I agree with your post that the Obama Administration should look further into adopting the VMT system in order to generate a steady source of revenue for the United States transportation system. Even with President Obama’s near $40 billion dollars allocated to the rehabilitation of current transportation infrastructure and to new developments of energy-efficient transit systems, without a steady source of income the current public transportation systems across the US will continue to drop service routes and layoff employees according to insert title here.
I personally feel that the VMT system, which has successfully been implemented in Oregon, is a perfect solution for our transportation funding problems. Not only will the VMT system create a reliable source of income, but the VMT system is also a policy that will promote the use of public transit. With the VMT system enacted, drivers will be more conscious about the amount of miles that they drive, for they will be forced to pay more accordingly. Americans will therefore start becoming more conscious about driving their cars to destinations that they can easily get to by more sustainable means of transportation.
While one draw back of the VMT system may be that there will be no incentives to drive fuel-efficient cars, the government can pay out refunds to those who own fuel-efficient cars in order to promote further sustainability.

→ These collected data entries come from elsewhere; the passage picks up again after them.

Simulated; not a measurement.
{"formula": "CaPbHgCl6", "space_group": "P-31c", "property": "Bader charges", "method": {"name": "r²SCAN+rVV10, with Bader's analysis of the density", "program": "our DFT code", "known_error": "In our tests on over 100 crystals, our DFT code's and VASP's mean charges of an element differed by 0.01 e in the median, and by about 0.3 e at most, in perchlorates, where our DFT code's match a calculation with all the electrons."}, "notes": ["A Bader charge is not an oxidation state: in a salt it's usually smaller, and in an alloy it also counts how the atoms share the space.", "Our own script averages the atoms' charges, and gives any maximum of the density on a bond between two like atoms of a non-metal or metalloid to those atoms.", "The values leave out spin–orbit coupling.", "The remaining notes are on the crystal's structure and ground state.", "Without spin–orbit coupling, the gap in r²SCAN+rVV10 of a halide of Tl or Pb is typically about 10% too narrow.", "With spin–orbit coupling a gap in r²SCAN+rVV10 is usually too narrow, so it needn't be nearer the real one than the gap without."], "values": {"mean_charges_e": {"Ca": 1.6, "Pb": 1.38, "Hg": 0.97, "Cl": -0.66}, "mean_basin_volumes_Å3": {"Ca": 13.1, "Pb": 24.5, "Hg": 19.6, "Cl": 32.4}}, "structure": {"cell": {"a": 6.874, "c": 12.412}, "sites": [["Ca", "2c", "1/3", "2/3", 0.25], ["Pb", "2b", 0, 0, 0], ["Hg", "2d", "2/3", "1/3", 0.25], ["Cl", "12i", 0.0058, 0.3544, 0.6276]], "relaxed_in": "r²SCAN+rVV10", "starting_structure": "a calculated one from the Alexandria database"}, "ground_state": {"method": "r²SCAN+rVV10", "program": "our DFT code", "energy_above_hull_meV_per_atom": 49, "magnetic_order": "none"}, "run_times": {"this_property": ["Our DFT code, r²SCAN+rVV10 single point with Bader charges (18 atoms, 75 k-points): 49 s on 4 vCPUs (Intel Xeon)."]}}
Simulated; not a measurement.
{"formula": "MgPd4In", "space_group": "Cmmm", "property": "Bader charges", "method": {"name": "r²SCAN, with Bader's analysis of the density", "program": "our DFT code", "known_error": "In our tests on over 100 crystals, our DFT code's and VASP's mean charges of an element differed by 0.01 e in the median, and by about 0.3 e at most, in perchlorates, where our DFT code's match a calculation with all the electrons."}, "notes": ["A Bader charge is not an oxidation state: in a salt it's usually smaller, and in an alloy it also counts how the atoms share the space.", "Our own script averages the atoms' charges, and gives any maximum of the density on a bond between two like atoms of a non-metal or metalloid to those atoms.", "Electrons between the atoms, as in an electride, count as an atom's unless the density has a maximum there."], "values": {"mean_charges_e": {"Mg": 1.6, "Pd": -0.54, "In": 0.57}, "mean_basin_volumes_Å3": {"Mg": 5.4, "Pd": 18.6, "In": 15.8}}, "structure": {"cell": {"a": 4.324, "b": 10.216, "c": 4.323}, "sites": [["Mg", "2a", 0, 0, 0], ["Pd", "4i", 0, 0.3386, 0], ["Pd", "4j", 0, 0.1621, 0.5], ["In", "2c", 0.5, 0, 0.5]], "relaxed_in": "r²SCAN", "starting_structure": "a calculated one from the Alexandria database"}, "ground_state": {"method": "r²SCAN", "program": "our DFT code", "energy_above_hull_meV_per_atom": 70, "magnetic_order": "none"}, "run_times": {"this_property": ["Our DFT code, r²SCAN single point with Bader charges (6 atoms, 900 k-points): 34 s on 4 vCPUs (Intel Xeon)."]}}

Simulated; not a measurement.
{"formula": "Mg(NH3)2Br2", "space_group": "Pnma", "property": "large polarons", "method": {"name": "r²SCAN+rVV10, by Fröhlich's model and Feynman's solution of it, from the band masses, the Born charges and the vibrations at Γ, with the response to a field in r²SCAN", "program": "dft", "known_error": "In our tests on six simple semiconductors and halides, the electrons' coupling lay within 20% of the value that follows from measurements in five (listed by Devreese, arXiv:cond-mat/0004497) and was half of it in CuCl (whose measured phonon we took from memory), and holes, edges of d or f bands and compounds of Pb, Bi or Po weren't tested."}, "notes": ["Spin–orbit coupling is left out. Where an edge is made of the levels of Br, other than s levels, it can change that carrier's mass severalfold, and the other values change with the mass.", "Masses are in electron masses, at the polar phonons' energy from each band edge, and α is the Fröhlich coupling. The model leaves out short-range forces, which can trap a carrier whatever its α.", "The remaining notes are on the crystal's structure and ground state.", "The gap in r²SCAN+rVV10 is typically 20 to 30% too narrow, by our tests."], "values": {"electron_frohlich_coupling": 2.05, "electron_polaron_binding_meV": 75, "electron_polaron_mass_m_e": 0.52, "hole_frohlich_coupling": 4.18, "hole_polaron_binding_meV": 157, "hole_polaron_mass_m_e": 4.0, "mean_longitudinal_polar_phonon_meV": 35}, "structure": {"cell": {"a": 5.897, "b": 7.892, "c": 11.794}, "sites": [["Mg", "4c", 0.0018, 0.25, 0.0002], ["N", "4c", 0.2383, 0.25, 0.6236], ["N", "4c", 0.255, 0.25, 0.1291], ["H", "4c", 0.295, 0.25, 0.7051], ["H", "4c", 0.4172, 0.25, 0.0994], ["H", "8d", 0.1333, 0.1477, 0.6168], ["H", "8d", 0.2438, 0.1479, 0.1818], ["Br", "8d", 0.2227, 0.0017, 0.8857]], "relaxed_in": "r²SCAN+rVV10", "starting_structure": "a calculated one from the Materials Project"}, "ground_state": {"method": "r²SCAN+rVV10", "program": "dft", "energy_above_hull_meV_per_atom": 0, "magnetic_order": "none"}, "notes_on_the_results": {"notes": ["ε∞ is 2.81 and ε₀ is 5.41, and 1/ε∞ − 1/ε₀, as a mean over directions, is 0.168. The longitudinal polar modes that screen most lie between 20 and 77 meV. One mean stands for them only roughly.", "Electrons, at Γ: the conductivity mass is 0.35, and α uses ⟨√m⟩² = 0.35. Summed over the polar modes, α is 2.05, and with a mean phonon of 35 meV the length √(ħ/2mω) is 17.5 Å. The polaron is bound by 74.6 meV, and its mass is 0.52.", "Holes, at Γ: the conductivity mass is 1.3, and α uses ⟨√m⟩² = 1.4. Summed over the polar modes, α is 4.18, and with a mean phonon of 35 meV the length √(ħ/2mω) is 8.8 Å. The polaron is bound by 157 meV, and its mass is 4.0. By direction and band, the masses run from about 0.74 to 2.4 or more, so one mass stands for them only roughly."]}, "run_times": {"this_property": ["r²SCAN+rVV10 finite-difference Γ-point phonons with their ground state (44 atoms, 16 k-points): 2.9 min on 16 vCPUs (AMD EPYC).", "r²SCAN DFPT permittivity and Born charges with their ground state (44 atoms, 16 k-points, further k-points of its own for the field's response): 27 s on 16 vCPUs (AMD EPYC).", "r²SCAN+rVV10 single point with band energies (44 atoms, 16 k-points, bands at 56 k-points): 9 s on 16 vCPUs (AMD EPYC).", "Together these used 55 vCPU-minutes."]}}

If the government does not offer these refunds to fuel-efficient car owners, than they will pay the same amount of taxes that a person driving a Hummer the same distance in a year will owe.
of course gps-based mileage recording is overkill and silly. the odomerter is perfectly fine, and can be included in several ways. drivers can tell gas attendants their mileage so the tax can be included in the gas sale (mileage is often already recorded by gas staton equipment for drivers fleet vehicles), drivers can wait for an inspection assessment (if applicable in their state), they can choose to stae their miles driven in their annual federal tax filings, or they can wait until the transfer of title as part of the tax assessment there (total miles driver durin gownership). this allows for flexibility for drivers to choose if they want to pay incrementally (at every fill-up or charge-up) or in one lump sum at the end of their ownership. simple!
Matthew, you’re not providing any argument why VMT is superior to gas consumption as a base for taxation. On the contrary, you offer one argument why it’s inferior: to encourage high fuel economy the government will have to create a new bureaucracy to reimburse people who drive fuel-efficient cars.
“The Gas Tax” is a shortsighted name for it. It needs to be “The Fuel Tax.” Whatever you have to put in your buggy to make it go is what needs to be taxed. Perhaps some preferential treatment is in order, as in less for CNG than gasoline, but that’s a policy decision. The real point is, you gotta pay for when you wanna go.
I haven’t seen anything to convince me that raising the gas tax isn’t a much more feasible and appropriate way to address the relevant externalities that come from driving.
Strongly agree with Alon Levy here. Drivers who choose fuel-efficient cars DESERVE to have lower taxes for their smart choice. A VMT tax would completely invalidate the tax benefits achieved by purchasing fuel-efficient cars.
Also – fuel-efficient cars tend to be lighter, on average, than gas-guzzlers. This means they place less wear and tear on the road. Under a VMT tax, the driver of a Hummer would pay the same tax amount as the driver of a Prius over the same distance. The Hummer driver still has the disincentive, since he uses more fuel and pays more because of it; but his tax burden is not any higher.
I also agree that trucks need to be taxed more heavily for the damage they cause to roads. Perhaps a separate, and higher, tax on diesel fuel would accomplish this, rather than a whole new tax? It would annoy drivers of some European imports, but most consumers would probably get behind such a tax if the rationale was explained.